The death of Abu Nidal and the press conference by the Iraqi intelligence chief seem to be part of another disinformation campaign by Iraqi intelligence. The most recent leg of that campaign included the May 2002 permission that the regime granted CBS reporter Lesley Stahl to interview Abdul Rahman Yasin, the only unincarcerated participant in the 1993 World Trade Center bombing. Yasin was indicted for the bombing but later escaped to Iraq. Stahl also interviewed Iraqi deputy prime minister Tariq Aziz, who claimed that Yasin had been in prison in Iraq since 1994. Aziz asserted that Iraq had offered to hand Yasin over to the United States in 1994 and later in October 2001, in order to prove that Iraq was not involved in the 1993 bombing. The Americans refused, Aziz stated. A U.S. intelligence official was quoted by CBS as saying that the Iraqis failed in their attempt to have the Americans sign a document confirming Yasin's whereabouts since 1993; apparently, U.S. officials did not agree with the Iraqi version of the facts.

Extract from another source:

Output of a DFT surrogate for materials that may not exist (not simulated directly):

With ML-r²SCAN+rVV10, we obtain for amorphous germanium-tellurium-selenium (23 at.% Ge, 11 at.% Te and 66 at.% Se) (remark: a learned potential made the glass) an energy of formation ΔEf of -0.11 eV atom⁻¹.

The case of Abu al-Abbas (Mahmoud Abbas), secretary-general of the Palestine Liberation Front (PLF), provides another example of safe haven provided by Iraq to a known terrorist leader. Abbas was responsible for the October 1985 hijacking of the Italian cruise ship Achille Lauro and the killing of elderly disabled passenger Leon Klinghoffer, an American citizen. In 1998, within the framework of the Oslo agreements, Israel permitted Abbas to return to the Gaza Strip. Fearing an extradition request by the United States, he chose the confines of Baghdad instead.
In October 2000, with the outbreak of the current Palestinian intifada, Abbas announced on Iraqi television that the PLF would resume confrontations with Israel; this, following the "call made by President Saddam Hussein to open the door for volunteering [which] is an order to fight for us." Iraq recruited and trained PLF activists in Iraqi camps and equipped them with arms that they used to carry out terrorist attacks in Haifa (April 2001) and the West Bank (July 2001). In July 2001, Mohammed Kandil, a Palestinian from the West Bank, was arrested upon the discovery that he was recruited by Iraqi intelligence to build a terrorist infrastructure in the West Bank. Apparently, his operational plans included infiltrating Ben Gurion International Airport with a car bomb.
Lately, Iraq has also revived its proxy organization, the Arab Liberation Front (ALF), with the specific mission of encouraging suicide operations against Israel from the West Bank and Gaza. One of ALF's leaders, al-Hajj Rateb al-Amleh, is responsible for providing material support to the families of Palestinian suicide terrorists. This support has included public events at which the presentation of $25,000 Iraqi checks payable to the families of "martyrs" is used to glorify Saddam Husayn and encourage the solidarity between the Iraqi regime and the Palestinian people against their common "Zionist" and "imperialist" enemies.
Conclusion
It is ironic to read news articles with titles such as "Saddam Cuts Off Terror Links Following the Abu Nidal Death." The crude lies that the Iraqi chief of intelligence has proffered to the media constitute yet another attempt of the Saddam regime to hide its past -- and possibly present -- involvement in international terrorism. It took the United States five years to unearth juridical evidence connecting Iranian intelligence agents and the Lebanese Hizballah with the Khobar Towers bombing, even though the information had been available in 1996 at the beginning of the investigation. No political or military action followed, notwithstanding this evidence. Hopefully, the terrorist nature of the Saddam Husayn regime and its belligerent ambitions will be addressed more seriously and swiftly.
Ely Karmon is a senior researcher at the International Policy Institute for Counter-Terrorism in Herzliya, Israel. He is also the 2002 Shari and Herb Rosen visiting fellow at The Washington Institute.